I didn’t grow up going to church. The few times I remember going were for weddings, funerals and an occasional Sunday School class with a cousin.
I had heard of God and Jesus, they just weren’t part of my everyday-walking-around-living-life thoughts.
So when a young girl I was interested in invited me to spend a week on a youth mission trip, I jumped at the chance. Not to spend a week serving. Not to learn more about God/Jesus/the Church. To spend a week with a young girl.
Long story a bit shorter, she didn’t go. I did. A couple dozen nudges and lots of conversation later, I became a pastor.
I’ve written papers about my “call to ministry”. I’ve read the call stories in the Bible and nodded along as I compared my own sense of call with some of the biggest names in the scriptures. Moses. Isaiah. Jeremiah. The Disciples. For me, being a pastor is a great honor and an amazing journey.
I have been with people as they breathed their last. I have held hands with people who just received news there was nothing more that could be done.
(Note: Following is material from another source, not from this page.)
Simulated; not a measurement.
{"formula": "NaHSO4·H2O", "space_group": "Cc", "property": "surface energy and band edges", "of": {"face": "(0 2 1)", "terminations": ["Na, with 2 O at 0.32 Å beneath it as cut", "H, with O at 0.14 Å beneath it as cut"]}, "method": {"name": "r²SCAN on a slab, with HSE06 for the band edges that are marked so", "program": "dft", "known_error": "We haven't tested such a face's values against measurement."}, "notes": ["The cut breaks 8.0 Na–O (2.36 to 2.46 Å) and 1.6 H–O (1.00 Å) bonds per nm², besides 3.2 H···O (1.86 Å) hydrogen bonds, for the two new faces together.", "The slab's two sides differ, so its energy and stress are their means, and any pair of numbers is in the order of the terminations.", "The slab is bare and stoichiometric. A learned potential (PET-OMat) chose its cut and starting positions, from which r²SCAN relaxed it, with its middle held. A reconstruction may have been missed.", "The remaining notes are on the crystal's structure and ground state.", "The gap in r²SCAN is typically 20 to 30% too narrow, by our tests."], "caution": "Some of these results are doubtful; see the notes after them.", "structure": {"cell": {"a": 7.78, "b": 7.724, "c": 7.972, "beta": 117.27}, "sites": [["Na", "4a", 0, 0.0269, 0], ["H", "4a", 0.0531, 0.2599, 0.2955], ["H", "4a", 0.342, 0.3016, 0.7125], ["H", "4a", 0.3827, 0.0402, 0.4963], ["S", "4a", 0.0174, 0.3818, 0.7487], ["O", "4a", 0.0895, 0.2417, 0.6767], ["O", "4a", 0.1592, 0.4815, 0.3383], ["O", "4a", 0.3399, 0.0321, 0.0749], ["O", "4a", 0.4291, 0.1797, 0.3651], ["O", "4a", 0.4729, 0.3433, 0.7513]], "relaxed_in": "r²SCAN", "starting_structure": "a measured one from the Crystallography Open Database", "slab": {"atoms": 120, "thickness_A": 20.3, "surface_cell": {"a": 7.78, "b": 8.07, "gamma": 91.7}}}, "values": {"mean_surface_energy_J_per_m2": 0.3, "ionisation_energy_eV": null, "electron_affinity_eV": null, "mean_tensile_surface_stress_averaged_over_directions_N_per_m": 0.5, "outer_atoms_move_out_from_slab_middle_A": [{"Na": -0.46}, {"H": -0.57}]}, "ground_state": {"method": "r²SCAN", "program": "dft", "energy_above_hull_meV_per_atom": 0, "magnetic_order": "none"}, "notes_on_the_results": {"notes": ["Once relaxed, the slab seems to have an electric field inside, which tilts its levels from one face to the other. So its levels are unreliable, and aren't given as values.", "Relaxing forms new H–O bonds of 1.01 Å in place of severed ones.", "It moves H atoms by up to 1.5 Å, so the values are of a face that has rearranged, and may no longer end as it was cut.", "Another cut of this face, which the learned potential puts about as low or lower, wasn't calculated to the end or failed a check."]}, "run_times": {"this_property": ["The learned potential PET-OMat, first guess at the structure, which DFT may not use (20 atoms): 13 s on 4 vCPUs (AMD EPYC).", "The learned potential PET-OMat, screening and relaxations of candidate slabs, 5 runs (at most 128 atoms): from 3.1 min (1 face) to 13 min (12 faces) on 16 vCPUs (AMD EPYC), summing to 37 min.", "r²SCAN relaxation in a fixed cell, 6 runs (cell with vacuum): from 38 s (60 atoms, 9 k-points, 7 steps) to 1.8 min (120 atoms, 6 k-points, 16 steps) on 16 vCPUs (AMD EPYC), summing to 5.8 min.", "r²SCAN single point, 18 runs: from 17 s (60 atoms, 9 k-points, cell with vacuum) to 5.5 min (120 atoms, 49 k-points, cell with vacuum) on 16 vCPUs (AMD EPYC), summing to 17 min.", "r²SCAN single point, 7 runs: from 14 s (20 atoms, 56 k-points) to 43 s (60 atoms, 4 k-points, cell with vacuum) on 4 vCPUs, summing to 2.8 min.", "r²SCAN single point with band energies, 3 runs (9 k-points, bands at 20 k-points, cell with vacuum): from 64 s (100 atoms) to 88 s (120 atoms) on 16 vCPUs (AMD EPYC), summing to 3.6 min.", "r²SCAN single point with band energies, 2 runs (20 atoms, bands at 1 k-point): 12 s (30 k-points) and 12 s (45 k-points) on 4 vCPUs (AMD EPYC).", "HSE06 single point with band energies (20 atoms, 30 k-points, bands at 1 k-point): 15 s on 16 vCPUs (AMD EPYC).", "HSE06 single point, 3 runs (4 k-points, cell with vacuum): from 23 s (60 atoms) to 50 s (80 atoms) on 16 vCPUs (AMD EPYC), summing to 1.9 min.", "Together these used 18 vCPU-hours.", "These runs were for 8 cuts of its faces together."]}}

I have laughed with new parents. I have stood in the lake and baptized new brothers/sisters in Christ. I have prayed and preached and sometimes I have even seen God use the things I have said to impact a life.
I like what I do. I love that I get to do it.
So, when my son told me the other day that I needed to “get a real job”. I wasn’t really sure what to say. When he added “like a DJ”. I probably laughed. My son, the future comedian.
But I’ve been thinking about that micro conversation.
What I see as a humbling gift from God – the opportunity to be a pastor – does my son sees as a waste of time?
What have I done or not done to leave him with this impression? What have I said, not said that led him to believe this is anything short of the best occupation ever?
And I think that must be the answer. In his eyes, being a pastor is an occupation. A job. It looks like a lot of writing and reading and talking. It doesn’t look like an adventure (but it is!). It doesn’t look all that fun (it certainly can be!). It doesn’t look like anything he’d ever imagine wanting to do himself (of course, neither did I!).
I’m interested in what he might say if we had a conversation about how I see what I do. Not as a job, but as a vocation…as a calling. As something I do, because I have been uniquely gifted to do it. As something I do, because I couldn’t find fulfillment and satisfaction doing anything else.
Because I have a fire in my bones. (Jeremiah 20:9)
Because the Spirit of the Lord is upon me. (Luke 4:18-19)
Because I have been thirsty and I don’t want to thirst anymore. (John 4:1-28)
At the end of our conversation he might still think it’s better to be a DJ than it is to be a pastor, but I pray he’ll understand, for me it could never be.